Unexpected Flowers

I don’t know what made me decide that I needed flowers. Five minutes earlier I had walked straight past the flower market at Viru Gate and not even thrown a glance in that direction. But as I came up on Freedom Square, I found myself looking at the haphazard displays of flowers set upon rickety tables. The tables were manned by weathered old women who watched me with disinterested gazes.

I have no idea who these women are or where their flowers come from. One, off to the side, offers just clips of heather and the occasional bundle of wildflowers, where the transaction appears to be a donation rather than a purchase, with a wilted flower as a receipt.

The others don’t seem to have enough flowers to make a living, let alone compete with the flower market. I used to think that they were there for the tourists going to the square, maybe buying the flowers from the market and then reselling them for a few cents more, making a profit on those people who didn’t know that the flower market was there or maybe just couldn’t be bothered to travel the additional 500 metres.

But there are no tourists now and here they were, still selling the flowers. Which I, unaccountably, suddenly decided I desired.

I turn towards the tables and all three heads look up in unison to see which table I was going to choose. I hate this feeling, but I’ve approached too closely and now I’m too embarrassed to back away.

The closest table has a cute and unsophisticated bouquet, the kind that looks like it was just thrown together but which I can never recreate: some wheat-looking grasses, a dried cornflower and two orange droopy blooms which look a bit like drunken poppies. They are surrounded by leaves that I suspect may have come from the hedge alongside the square.

There’s no price, always a bad sign. “Kui palju,” I ask, how much? I speak to her in Estonian, although the seller is probably Russian-speaking; it seems as good a place as any to start language negotiations if needed. “Kaks,” she says, two. She sounds a little bit hesitant: is that the language or the price? I don’t know what the simple bouquet should cost. The truth is, I don’t care. I can afford to pay two euros for a 30 cent flowers. I hand her a coin and she crunches a sheet of wrapping paper around the stems and gives me the bouquet.

At home, I find the drunken flowers are now at the passing out stage, the petals almost brushing the table top. I try tying them to keep them upright but to no avail. They should probably go straight into the trash but instead I tell myself that the clearly dying flowers are just a different kind of beauty, as if I have purchased some morbid piece of art.

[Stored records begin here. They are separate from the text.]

DFT results

YMgIr₂Ga₂ (P3̄m1, trigonal) by r2SCAN meta-GGA -> zz component of the Ga electric-field-gradient tensor in its principal axis system 7.58 ×10²¹ V/m², asymmetry parameter of the electric field gradient at Ga 0.00, magnitude of e²qQ/h at the Ga site 31.3 MHz, maximum gallium nuclear quadrupole resonance (NQR) frequency 15.7 MHz
Bi₂ZnZrO₆ (R3, rhombohedral) by r2SCAN meta-GGA -> average Bi Bader charge 1.92 e, average Zn Bader charge 1.37 e, average Zr Bader charge 2.60 e, average O Bader charge -1.30 e
CeNiSn2 (Cmcm) by r2SCAN meta-GGA -> zz component of the Ni electric-field-gradient tensor in its principal axis system -0.94 ×10²¹ V/m², asymmetry parameter of the electric field gradient at Ni 0.26, magnitude of e²qQ/h at the Ni site 3.67 MHz, maximum nickel nuclear quadrupole resonance (NQR) frequency 1.86 MHz
YRuIn₅ (P4/mmm, tetragonal) by r2SCAN meta-GGA -> maximum ρλ over the transport axes 21.2 ×10⁻¹⁶ Ω m²
FeNi₃Pd₄ (C2/m, monoclinic) by r2SCAN meta-GGA -> formation energy -0.03 eV atom⁻¹
CaTiNbIr₂ (I4̄m2, tetragonal) by r2SCAN meta-GGA -> distance between the nearest niobium and iridium atoms 2.56 Å, distance between the nearest titanium and iridium atoms 2.56 Å, distance between the nearest calcium and iridium atoms 3.34 Å
K₂PmTbO₄ (P2/m, monoclinic) by r2SCAN meta-GGA -> electron m* at 18° relative to the c axis 0.66 m_0, conduction-band effective mass normal to that direction 0.76 m_0
AcRh₂Si (Cmcm, orthorhombic) by r2SCAN meta-GGA -> Re ε_r at 633 nm wavelength 2.4, imaginary part of the relative permittivity at 633 nm 20
Bi2WO4(TeO3)2 (C2/c) by r2SCAN+rVV10 -> average Bi Bader charge 2.09 e, average W Bader charge 3.08 e, average Te Bader charge 2.40 e, average O Bader charge -1.21 e
RbNaSeO₄ (P6₃, hexagonal) by HSE06 hybrid DFT -> calculated bandgap energy 5.76 eV
La₈BiSb₅ (I4̄, tetragonal) by r2SCAN+rVV10 -> average Bader volume of La 25.8 Å3, average Bader volume of Bi 43.0 Å3, average Bader volume of Sb 41.5 Å3
CsLiThS₃ (Cmcm, orthorhombic) by r2SCAN+rVV10 -> m_e* 1.00 m_0
Ca₂FeIr₂ (Immm, orthorhombic) by r2SCAN meta-GGA -> net magnetic moment μ 0.00 μB/atom
CsRb₂YCl₆ (P2₁/c, monoclinic) by r2SCAN+rVV10 -> calculated minimum direct energy gap 5.86 eV
La₂Ru₃B₅ (C2, monoclinic) by r2SCAN meta-GGA -> intraband plasma frequency 1.99 eV, rms band velocity at the Fermi level 2.03 ×10⁵ m/s, λ × ρ_0 30.6 ×10⁻¹⁶ Ω m², minimum unscreened plasma frequency 1.24 eV, largest principal plasma frequency 2.66 eV, best-axis ρλ 21.2 ×10⁻¹⁶ Ω m²
Ba₂CaAg (P4mm, tetragonal) by r2SCAN meta-GGA -> intraband plasma frequency 2.35 eV, rms band velocity at the Fermi level 4.35 ×10⁵ m/s, λ × ρ_0 41.1 ×10⁻¹⁶ Ω m², minimum unscreened plasma frequency 1.45 eV, largest principal plasma frequency 2.69 eV, best-axis ρλ 31.4 ×10⁻¹⁶ Ω m²
C₅H₇N₁₁O₆ (P1̄, triclinic) by r2SCAN+rVV10 -> formation energy -0.06 eV atom⁻¹
Fe2Sn (Pnma) by HSE06 hybrid DFT -> calculated bandgap energy 0.00 eV
La₂NSe (R3m, rhombohedral) by r2SCAN meta-GGA -> Se 4p PDOS per atom integrated over occupied states 4.5, Se 4p-band center vs. E_F (occupied states) -3.43 eV
Hf₂Co₃CuAl₂ (P3m1, trigonal) by r2SCAN meta-GGA -> Hf 5d PDOS per atom integrated over occupied states 3.2, Hf 5d-band center vs. E_F (occupied states) -2.36 eV, Co 3d PDOS per atom integrated over occupied states 7.8, Co 3d-band center vs. E_F (occupied states) -2.04 eV, Cu 3d PDOS per atom integrated over occupied states 9.6, Cu 3d-band center vs. E_F (occupied states) -3.63 eV
double perovskite Ba₂CoMoO₆ by r2SCAN+U -> energy above the convex hull 0.0 meV per atom, crystallographic density D_x 6.56 g/cm3
Zr₂Fe₂RhIrAl₂ (P4̄m2, tetragonal), 57Fe Mössbauer spectrum by r2SCAN meta-GGA -> average isomer shift relative to α-Fe 0.31 mm/s
CaCu₄In₈ (I4/mmm, tetragonal) by r2SCAN meta-GGA -> g(E_F) 0.31 per eV per atom
Cs₂HgCoCl₆ (Fm3̄m, cubic) by r2SCAN+U+rVV10 -> calculated bandgap energy 1.18 eV
RbPb2YCl8 (P2/m) by r2SCAN+rVV10 -> density of states effective mass for electrons 1.0 m_0, effective DOS N_c (T = 300 K) 2.6e+19 per cm³, ΔE to next CB 0.45 eV, hole effective mass 2.2 m_0, density of states effective mass of holes 2.6 m_0, effective density of states for holes at room temperature 1e+20 per cm³
KCd₂MoF₈ (P2/m, monoclinic) by r2SCAN+U -> density of states effective mass for electrons 0.39 m_0, effective DOS N_c (T = 300 K) 6.1e+18 per cm³, energy of the next same-spin conduction band above the lowest conduction band 2.08 eV, energy separation to the opposite-spin conduction band minimum 0.07 eV, hole effective mass 27 m_0, density of states effective mass of holes 10 m_0
Ba₆PdPt₂Ag (R3, rhombohedral) by r2SCAN meta-GGA -> elastic modulus c15 -0.9 GPa
beta-zirconium nitride iodide by r2SCAN+SOC -> valence-band spin-splitting energy 0.00 meV, coefficient α of the SOC-induced valence-band spin splitting 0.00 eV Å, CB spin splitting 0.00 meV, conduction band spin splitting parameter α_c 0.00 eV Å
Y₃MgAu₃In₂ (Amm2, orthorhombic) by r2SCAN meta-GGA -> maximum ρλ over the transport axes 46.6 ×10⁻¹⁶ Ω m²
Sr2ZnMoO6 (C2/m) by r2SCAN meta-GGA -> energy above the convex hull 3 meV per atom, cohesion energy 5.37 eV atom⁻¹, crystallographic density D_x 5.78 g/cm3
Pb₃Ga₃SbSi₂O₁₄ (P321, trigonal), 121Sb Mössbauer spectrum by r2SCAN meta-GGA -> isomer shift (IS) at the Sb site relative to InSb 8.30 mm/s, antimony nuclear quadrupole coupling e²Qq 1.47 mm/s, zz component of the Sb electric-field-gradient tensor in its principal axis system -3.35 ×10²¹ V/m², asymmetry parameter of the electric field gradient at Sb 0.00
ZrTi₅Fe₆ (Cmmm, orthorhombic) by r2SCAN meta-GGA -> Re ε_r at 633 nm wavelength 20, imaginary part of the relative permittivity at 633 nm 35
Simulation summary

According to LDA on r2SCAN+rVV10 geometries, a free-standing (10-10) film of 6 cation layers cut from wurtzite (P63mc) ZnO (2×1 cell, with 2 NH3 taken up on each face per 34 Å² cell) (remark: not checked against measurements; sensitive to the arrangement of H) has an abs(E_vac(top face) − E_vac(bottom face)) of 0.01 eV.
According to r2SCAN+rVV10, a surface Ti atom (bonded to 5 N, and to N of the adsorbate; 0.1 Å below the adsorbate-free surface's top heavy atom) beside intact adsorbed aniline on bare TiN(100) (coverage 0.86 per nm²) has a shortest Ti–N bond of 2.06 Å, a longest Ti–N bond of 2.13 Å and a Ti–N bond length to the adsorbate of 2.37 Å.
At the rev-vdW-DF2 level, the reaction Co(acac)2(g) + 2/3 Si3H8(g) → CoSi2(s) + 3 C2H2(g) + 4 CO(g) + 20/3 H2(g) (acac: acetylacetonate) (remark: this method missed its lab check, putting depositions too far uphill) shows an electronic contribution to the reaction energy of 11.23 eV, a free energy change of the reaction at 200 °C, 1 bar of each gas of 1.83 eV, a free energy change of the reaction at 300 °C, 1 bar of each gas of 0.18 eV and a free energy change of the reaction at 400 °C, 1 bar of each gas of -1.47 eV.
At the r²SCAN level, Fe-doped polar orthorhombic HfO2 (Pca2₁) with Fe on 6.25% of cation sites and charge-compensating vacancies on 1.56% of O sites (stress-free, one quasi-random Hf30Fe2O63 cell, single domain, axis 1 the long one and 3 along the polarization as counted from fluorite) (remark: not checked against measurements) shows a second-order elastic constant C44 of 84 GPa, a second-order elastic constant C55 of 75 GPa and a second-order elastic constant C66 of 119 GPa.
According to DD-r2SCAN, a vacancy of Ga next to interstitial H in InGaZnO4 (P2/m) (with its cations ordered, net spin 0 μB at charge 0 and 1 μB at charge -1, in a metastable form at charge 0) (remark: one charge is never the lowest (negative U); a lower electronic state was found) has a total mass-weighted distortion ΔQ (0/-1) of 3.50 amu^½ Å and a maximum ionic displacement between the 0 and -1 charge states of 0.24 Å.
According to r2SCAN+rVV10, a Si_3≡C• defect near the interface of SiO2 on the polar faces of 4H-SiC (0.8 Å into the 4H-SiC from interface 2, the C face, (000-1), of 4H-SiC against SiO2, total charge 0, reaction: C• + HF → C-F + H) (remark: one path at one site in one model; not checked against measurements) has a forward reaction barrier of 2.67 eV, a back-reaction barrier, Eb,rev of 0.73 eV and a reaction energy, ΔE of 1.95 eV.
At the PBEsol on rescaled r2SCAN geometries level, a free-standing 0.76 nm thick (100) film of Rh (Fm-3m) (4 atomic layers, 300 K, current along [011]) (remark: not checked against measurements; functionals differ widely on its moments) shows a ballistic electrical conductance per unit transverse length of 23.8 G₀/nm, a Sharvin conductance per unit area of 2.44 ×10¹⁵ S/m², an area-normalized ballistic conductance relative to bulk of 1.05 and a conductivity relative to bulk at the same constant relaxation time of 0.689.
At the r²SCAN level, an O vacancy near the interface of Hf0.5Zr0.5O2/SiO2 on Si(001) (3.7 Å into the amorphous Hf0.5Zr0.5O2 from interface 3, the second interface of SiO2 with Hf0.5Zr0.5O2, at a site bonded to 2 Hf + 1 Zr) (remark: one site in one model; a metastable level in HSE06; not converged with the cell's size; a lower structure may be missing; the same calculation in HSE06 missed its lab check) shows a Fermi energy relative to the Si VBM at which charge states +2 and +1 are equally stable of 0.34 eV.
According to r²SCAN, an O atom (bonded to 1 In and 2 Ga; 2.87 Å from the defect) at an O vacancy holding two H (charge +2; as one H on metal and a hydroxyl; the missing O was bonded to 4 Ga; nearest metals Ga at 1.8 Å, Ga at 2.0 Å, Ga at 2.2 Å, Ga at 2.2 Å and Ga at 3.3 Å) in amorphous In-Ga oxide (In:Ga = 1:2) (remark: such values missed their lab check; a learned potential made the glass) has a ¹⁷O quadrupolar coupling constant C_Q of 4.95 MHz and an asymmetry parameter η of the electric field gradient tensor of 0.28.
At the r2SCAN+rVV10 level, a rearranged model of OH-containing a-SiO2 with HCl adsorbed at an areal density of 2.8 nm⁻² (1.45 nm² cell) (remark: a rebuilt layer, which a real surface needn't reach; one patch of a glass that a learned potential made) shows a N_broken (back bonds, per cell) of 1.
According to transition-state theory on HSE06-D3(BJ)//r2SCAN+rVV10, Mo(C6H6)2 adsorbed on amorphous WO3 with 4.1 OH per nm² (a model of tungsten's native oxide) (1.46 nm² cell) (remark: not checked against measurements; a structure isn't fully relaxed; an electron probably moves on adsorption; its electronic state is in doubt; may be too low, as electrons probably enter the slab's coarsely sampled conduction band; one patch of a glass that a learned potential made; the adsorbed molecule is an ion) has an Arrhenius parameter Ea of molecular desorption at 250 °C of 1.26 eV, a log10 of the rate coefficient for molecular desorption in s⁻¹ at 150 °C of 1.5, a log10 of the rate coefficient for molecular desorption in s⁻¹ at 250 °C of 4.4, a log10 of the rate coefficient for molecular desorption in s⁻¹ at 350 °C of 6.3 and a log10 of the rate coefficient for molecular desorption in s⁻¹ at 450 °C of 7.7.
At the ωB97X-D3(BJ) level, the product complex of the gas-phase reaction Ru(EtCp)2 + Si(NH2)4 → Ru(NHSi(NH2)3)(EtCp) + EtCpH (singlet; second reactant: a molecular model of an amino group; surface modeled: silicon nitride; EtCpH: 1-ethylcyclopentadiene) shows a r(H–C) for the bond made in the reaction of 1.10 Å and a MBO of the H–C bond that forms in the reaction of 0.89.
According to ωB97X-D3(BJ), the product complex of the gas-phase reaction Si(CH3)2(N(CH3)2)2 + cyclo[NHSiH2NHSiH2] → Si(CH3)2(N(CH3)2)(cyclo[NSiH2NHSiH2]) + HN(CH3)2 (singlet; second reactant: a molecular model of a silazane ring of two Si; surface modeled: silicon nitride) has a length of the Si–N bond that is cleaved in the reaction of 3.29 Å, a MBO of the Si–N bond that breaks in the reaction of 0.00, a length of the H–N bond that is cleaved in the reaction of 2.63 Å, a MBO of the H–N bond that breaks in the reaction of 0.00, a r(Si–N) for the bond made in the reaction of 1.71 Å and a MBO of the Si–N bond that forms in the reaction of 1.14.
At the r²SCAN level, a Ru interstitial defect in 4H-carborundum (remark: the spin is unsure; a lower state may be missing) shows an on-site magnetic moment of Ru in the -1 charge state, integrated over the PAW sphere of 0.33 Bohr magnetons.
According to LC-ωPBE-D3(BJ)/SMD//B3LYP-D4 with no outer waters, the aqueous equilibrium [Au(SO3)(H2O)]⁻ + SO3²⁻ ⇌ [Au(SO3)2]³⁻ + H2O (ligand, in any protonation state: sulfite) (remark: the same calculation in ωB97M-V/SMD missed its lab check; the method's mean absolute error on like measurements is 8.8 log units) has a base-10 logarithm of the binding constant K at 25 °C of 17.9.
At the RPBE on rescaled PBEsol geometries level, the (3-1-20) surface of Ru (P63/mmc) (unreconstructed, terrace ending in a close pair of planes, vicinal to (10-10), second lowest-energy edge termination in PBEsol, whose least coordinated atom is Ru with 5 neighbours) (remark: not checked against measurements) shows a surface formation energy of 3.06 J m-2.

First-principles data

formula; symmetry; case; functional; remark; formation energy [eV]
Ag2TeS; Cmc21; neutral Ag vacancy (next to 3 Ag, 1 S and 2 Te), 32-atom cell, from the pure elements; HSE; doubtful: it includes the strain energy of another functional's geometry; 0.22
In12ScSr3; P4/mmm, No. 123; neutral V_Sr (site 2 of 2), 32-atom supercell, elemental reference states; r2SCAN+D3(BJ)-ATM; -; 2.21
Bi3AsS3; P21/m, No. 11; neutral Bi_S (site 2 of 3), 28-atom supercell, elemental reference states; r²SCAN; -; 1.87
Al2InBN4; P-42m, No. 111; neutral V_N, 32-atom supercell, elemental reference states; GGA-PBEsol; doubtful; 2.53
Cu4AuCa; F-43m, No. 216; neutral Ca_Au, 24-atom supercell, elemental reference states; GGA-PBEsol; -; 0.82
YScSn; P4/nmm; neutral Sc-on-Sn antisite, 24-atom cell, from the pure elements; BLYP; doubtful: it includes the strain energy of another functional's geometry; 2.77
ZrCu2SSeTe; P-1, No. 2; neutral Se_Cu (next to 1 Cu, 2 S, 2 Se and 2 Zr), 24-atom supercell, elemental reference states; r2SCAN+rVV10; -; 1.76
ordered LaZn2Sn0.5Ge1.5; P-4m2, No. 115; neutral Sn_Ge (4-fold site), 30-atom supercell, elemental reference states; MS0; doubtful: it includes the strain energy of another functional's geometry; 0.07
Cr3WNb4N4; Amm2, No. 38; neutral V_N (site 3 of 3), 24-atom supercell, elemental reference states; MACE-MPA-0 (machine-learned potential); -; 1.89
Ta7Mo; P2/m; neutral Mo-on-Ta antisite (site 2 of 4), 32-atom cell, Ta-rich; HSE; doubtful: it includes the strain energy of another functional's geometry; 0.06
Sn2SiGe3; I-4m2, No. 119; neutral V_Ge (next to 4 Sn), 30-atom supercell, elemental reference states; optPBE-vdW; doubtful: it includes the strain energy of another functional's geometry; 0.52
Ga5InTeSe5; -; neutral V_Ga (site 4 of 5) in a sheet, 36-atom supercell, elemental reference states; HSE; doubtful: it includes the strain energy of another functional's geometry; 3.35
YLaBa2Se4; P2/m, No. 10; neutral V_Ba (site 2 of 2), 32-atom supercell, elemental reference states; N12; doubtful: it includes the strain energy of another functional's geometry; 1.70
Sn3Au3CuIn2; P3m1, No. 156; neutral V_In (4-fold site), 36-atom supercell, elemental reference states; r²SCAN; -; 0.76
MnS2O6F2; P-3, No. 147; neutral V_F, 33-atom supercell, elemental reference states; DFT-LDA; doubtful: it includes the strain energy of another functional's geometry; 3.26
Ga5Ba3; P63/mmc, No. 194; neutral V_Ga (4-fold site), in the gallium-rich limit, using a cell of 32 atoms; GGA-PBEsol; -; 1.69
ordered Ba0.5Ca0.5AuSb; P-3m1, No. 164; neutral V_Au, 24-atom supercell, elemental reference states; r²SCAN; -; 0.73
V5Ga2Si; Fmmm; neutral Si-on-Ga antisite, 32-atom cell, from the pure elements; GGA-PBEsol; -; -1.21
CuNiSr2As2; P-6m2, No. 187; neutral Cu_As (next to 3 Ni), 24-atom supercell, elemental reference states; HSE; doubtful: it includes the strain energy of another functional's geometry; 3.24
NiPt6W; P4/mmm, No. 123; neutral V_Ni, 32-atom supercell, elemental reference states; r²SCAN; doubtful; 0.45
Zn3Cd3SeTe5; P3m1, No. 156; neutral Te_Zn (next to 1 Se and 3 Te), 36-atom supercell, elemental reference states; GGA-PBEsol; -; 2.31
Sc2C3N6; C2/m, No. 12; neutral V_N (site 1 of 3), 33-atom supercell, elemental reference states; r²SCAN; -; 2.78
Co12Mo2WNb; Imm2, No. 44; neutral Mo_Co (site 1 of 6), 32-atom supercell, elemental reference states; SevenNet-0 (machine-learned potential); -; 0.58
ScGe2TaO8; I-4, No. 82; neutral V_Ge (site 2 of 2), 24-atom supercell, elemental reference states; MACE-MPA-0 (machine-learned potential); -; 10.18
Zr8N2O; C2/m, No. 12; neutral V_N, 33-atom supercell, elemental reference states; GGA-PBEsol; -; 4.45
Zr2Pd4ZnAl; P-3m1; neutral Zr-on-Al antisite, 72-atom cell, from the pure elements; GGA-PBEsol; doubtful; 1.32
Hf3C2Sb; P63/mmc; neutral Hf interstitial, 36-atom cell, from the pure elements; GGA-PBEsol; doubtful: the cell, or its vacuum, may be too small for this result; 4.85
TaSi2; P3212, No. 153; neutral V_Si, in the tantalum-rich limit, using a cell of 27 atoms; MACE-MPA-0 (machine-learned potential); -; 1.13
Cu3BaS3; R-3, No. 148; neutral V_S, 28-atom supercell, elemental reference states; PET-OMAD-S (machine-learned potential); -; 1.64
Na2B2Se7; P-1, No. 2; neutral O_i, 44-atom supercell, elemental reference states; GGA-PBEsol; -; -1.45
La2Ir4AlSn3; P-4m2; neutral Sn vacancy (5-fold site), 30-atom cell, from the pure elements; r²SCAN; -; 3.04
Cr2ZnBaO8; R-3, No. 148; neutral V_Cr, 36-atom supercell, elemental reference states; r²SCAN; -; 14.54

Simulation summary

GaAl2PAs2 [Imm2] / DFT (r2SCAN) / lattice parameter along the a axis: 3.962 Å / length of lattice vector b: 11.88 Å / unit-cell parameter c: 5.604 Å / D_calc: 3.832 g/cm^3 / mean NN distance: 2.398 Å
Ta2CrIr [P4/mmm], at 16 GPa / DFT (r2SCAN) / lattice parameter along the a axis: 3.062 Å / unit-cell parameter c: 6.192 Å / D_calc: 17.34 g/cm^3 / mean NN distance: 2.632 Å / distance from tantalum to the closest atom in its first coordination shell: 2.602 Å / largest Ta–ligand distance in the first coordination shell: 3.306 Å
Zr4GeSi [I422] / DFT (r2SCAN) / lattice parameter along the a axis: 6.648 Å / unit-cell parameter c: 5.353 Å / D_calc: 6.535 g/cm^3 / mean NN distance: 2.788 Å / distance from silicon to the closest atom in its first coordination shell: 2.677 Å / largest Si–ligand distance in the first coordination shell: 2.843 Å
Sc3InN4 [Pmmm] / DFT (r2SCAN) / lattice parameter along the a axis: 3.224 Å / length of lattice vector b: 4.557 Å / unit-cell parameter c: 6.417 Å / D_calc: 5.384 g/cm^3 / mean NN distance: 2.256 Å
SrAgSi3 [Fmm2] / DFT (r2SCAN) / lattice parameter along the a axis: 6.207 Å / length of lattice vector b: 6.211 Å / unit-cell parameter c: 10.24 Å / D_calc: 4.709 g/cm^3 / mean NN distance: 2.684 Å / mean bond length at the Ag site for 5-fold coordination: 2.567 Å
M'-type yttrium tantalate, -1% biaxial strain in the (010) plane / DFT (r2SCAN) / lattice parameter along the a axis: 5.064 Å / length of lattice vector b: 5.513 Å / unit-cell parameter c: 5.252 Å / D_calc: 7.610 g/cm^3 / mean NN distance: 1.967 Å / distance from tantalum to the closest atom in its first coordination shell: 1.864 Å [measured: YTaO4 (M' monoclinic, P2/c): density 7.55 g/cm³ (lightly doped phosphor); YTaO4 (P2/c): a = 5.109, c = 5.296 Å (powder, synchrotron X-ray diffraction, on the paper's own axes)]
ZrSiC2 [P6_3mc] / hybrid DFT (HSE06) / lattice parameter along the a axis: 3.302 Å / unit-cell parameter c: 11.21 Å / D_calc: 4.498 g/cm^3 / mean NN distance: 1.970 Å / distance from carbon to the closest atom in its first coordination shell: 1.890 Å / largest C–ligand distance in the first coordination shell: 2.110 Å
Mo2Ru4AgAl [R-3m] / DFT (r2SCAN) / lattice parameter along the a axis: 4.336 Å / unit-cell parameter c: 21.31 Å / D_calc: 10.50 g/cm^3 / mean NN distance: 2.586 Å / distance from molybdenum to the closest atom in its first coordination shell: 2.599 Å / largest Mo–ligand distance in the first coordination shell: 3.095 Å
Ga (gallium) [Cmcm] / DFT (r2SCAN) / lattice parameter along the a axis: 2.741 Å / length of lattice vector b: 7.880 Å / unit-cell parameter c: 3.365 Å / D_calc: 6.370 g/cm^3 / mean NN distance: 2.700 Å [measured: a = 2.9, b = 8.13, c = 3.17 Å (257 K, diffraction, on the paper's own axes); Ga (alpha (A11), Cmce): density 5.91 g/cm³]
C4F12P2 [P-1], at 0.5 GPa / r2SCAN+D3(BJ) / lattice parameter along the a axis: 4.968 Å / length of lattice vector b: 6.605 Å / unit-cell parameter c: 7.893 Å / D_calc: 2.434 g/cm^3 / mean NN distance: 1.401 Å / distance from phosphorus to the closest atom in its first coordination shell: 1.904 Å [measured: C4F12P2 (P-1): a = 5.297, b = 6.816, c = 8.028 Å (173 K, X-ray structure determination, on the paper's own axes)]
InSe (indium monoselenide) [Pnnm] / DFT (r2SCAN) / lattice parameter along the a axis: 4.840 Å / length of lattice vector b: 11.05 Å / unit-cell parameter c: 4.139 Å / D_calc: 5.817 g/cm^3 / mean NN distance: 2.648 Å [measured: InSe (phase not stated): density 5.55 g/cm³]
Sc2PS [C2/m] / DFT (r2SCAN) / lattice parameter along the a axis: 6.440 Å / length of lattice vector b: 3.721 Å / unit-cell parameter c: 6.477 Å / D_calc: 3.468 g/cm^3 / mean NN distance: 2.617 Å / mean bond length at the P site for 6-fold coordination: 2.600 Å
PdTe2 (palladium ditelluride) [P-3m1], -2% uniaxial strain along [11-20] / DFT (r2SCAN) / lattice parameter along the a axis: 4.069 Å / unit-cell parameter c: 5.300 Å / D_calc: 8.010 g/cm^3 / mean NN distance: 2.710 Å / distance from tellurium to the closest atom in its first coordination shell: 2.710 Å / largest Te–ligand distance in the first coordination shell: 2.716 Å [measured: unstrained PdTe2 (Cd(OH)2 (C6) type, P-3m1): density 8.3 g/cm³ (single crystal, X-ray density); unstrained PdTe2 (CdI2 type, P-3m1): a = 4.04 Å]
MgLa3Y2 [P4/mmm], -1.5% uniaxial strain along [110] / DFT-PBEsol / lattice parameter along the a axis: 3.608 Å / unit-cell parameter c: 14.64 Å / D_calc: 5.391 g/cm^3 / mean NN distance: 3.487 Å / distance from magnesium to the closest atom in its first coordination shell: 3.415 Å / largest Mg–ligand distance in the first coordination shell: 3.608 Å
NaBeP [P63/mmc] / DFT (r2SCAN) / lattice parameter along the a axis: 3.677 Å / unit-cell parameter c: 8.715 Å / D_calc: 2.050 g/cm^3 / mean NN distance: 2.429 Å
Cs2PbCl2At2 [I4/mmm], at 6 GPa / DFT (r2SCAN) / lattice parameter along the a axis: 5.363 Å / unit-cell parameter c: 17.73 Å / D_calc: 6.276 g/cm^3 / mean NN distance: 3.041 Å / distance from cesium to the closest atom in its first coordination shell: 3.451 Å / largest Cs–ligand distance in the first coordination shell: 3.921 Å
Li6AsSb [P-6m2] / hybrid DFT (HSE06) / lattice parameter along the a axis: 4.506 Å / unit-cell parameter c: 8.023 Å / D_calc: 2.805 g/cm^3 / mean NN distance: 2.587 Å
MgCd4Se2Te3 [R3m], at 6 GPa / hybrid DFT (HSE06) / lattice parameter along the a axis: 4.345 Å / unit-cell parameter c: 53.22 Å / D_calc: 5.810 g/cm^3 / mean NN distance: 2.638 Å / distance from selenium to the closest atom in its first coordination shell: 2.571 Å / largest Se–ligand distance in the first coordination shell: 2.613 Å
KGaSe2 [C2/c] / DFT (r2SCAN) / lattice parameter along the a axis: 8.440 Å / length of lattice vector b: 10.71 Å / unit-cell parameter c: 6.297 Å / D_calc: 3.654 g/cm^3 / mean NN distance: 2.651 Å / conventional-cell β: 121.6 °
rutile germanium dioxide [P4_2/mnm], -1.5% biaxial strain in the (110) plane / DFT (r2SCAN) / lattice parameter along the a axis: 4.389 Å / unit-cell parameter c: 2.827 Å / D_calc: 6.381 g/cm^3 / mean NN distance: 1.860 Å / distance from germanium to the closest atom in its first coordination shell: 1.852 Å / largest Ge–ligand distance in the first coordination shell: 1.915 Å [measured: unstrained GeO2 (tetragonal, P42/mnm): a = 4.396, c = 2.863 Å, density 6.24 g/cm³]
GaAl2P3 [Imm2], +2% uniaxial strain along [100] / DFT (r2SCAN) / lattice parameter along the a axis: 3.943 Å / length of lattice vector b: 11.59 Å / unit-cell parameter c: 5.412 Å / D_calc: 2.908 g/cm^3 / mean NN distance: 2.367 Å / distance from aluminum to the closest atom in its first coordination shell: 2.366 Å
ordered Ge2.5Si1.5C [R3m] / DFT-PBEsol / lattice parameter along the a axis: 3.625 Å / unit-cell parameter c: 45.62 Å / D_calc: 4.524 g/cm^3 / mean NN distance: 2.156 Å
ordered Sn0.5Ge0.3Si0.2 [R3m] / DFT (r2SCAN) / lattice parameter along the a axis: 4.295 Å / unit-cell parameter c: 53.17 Å / D_calc: 5.089 g/cm^3 / mean NN distance: 2.589 Å
Ca2MgPAs [Cmc2_1] / DFT (r2SCAN) / lattice parameter along the a axis: 4.219 Å / length of lattice vector b: 15.94 Å / unit-cell parameter c: 7.286 Å / D_calc: 2.851 g/cm^3 / mean NN distance: 2.708 Å / mean bond length at the Mg site for 4-fold coordination: 2.627 Å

Cliff is less convinced. “Where did you get those?”

“I bought them from an old woman at Freedom Square.”

He raises an eyebrow.

“They were only two euros!”

“You were done.” But he steps a bit closer to the flowers and points to two green pods forming part of the generic greenery. “What are these?”

“Maybe they are buds.” I have no idea; I hadn’t even noticed them.

I mainly leave the flowers on the table out of stubbornness.

But then at dinner time, Cliff finds half a green pod on his plate. He looks up to see an bright orange flower unfurling itself, as if presenting itself for our approval. I quickly throw the two dead flowers away and help the new one escape from the other half of its pod. The following morning, a second flower has broken free, two green pod leaves discarded on the table.

They are beautiful and I am redeemed for having bought the bouquet and especially glad, now, that I did not throw it in the trash and miss this great awakening of a wilted mess into something vibrant and beautiful.

Just a day later, the petals start to shed and the moment has passed.

It feels like there is probably a lesson in there for me somewhere but I’m not sure what it is.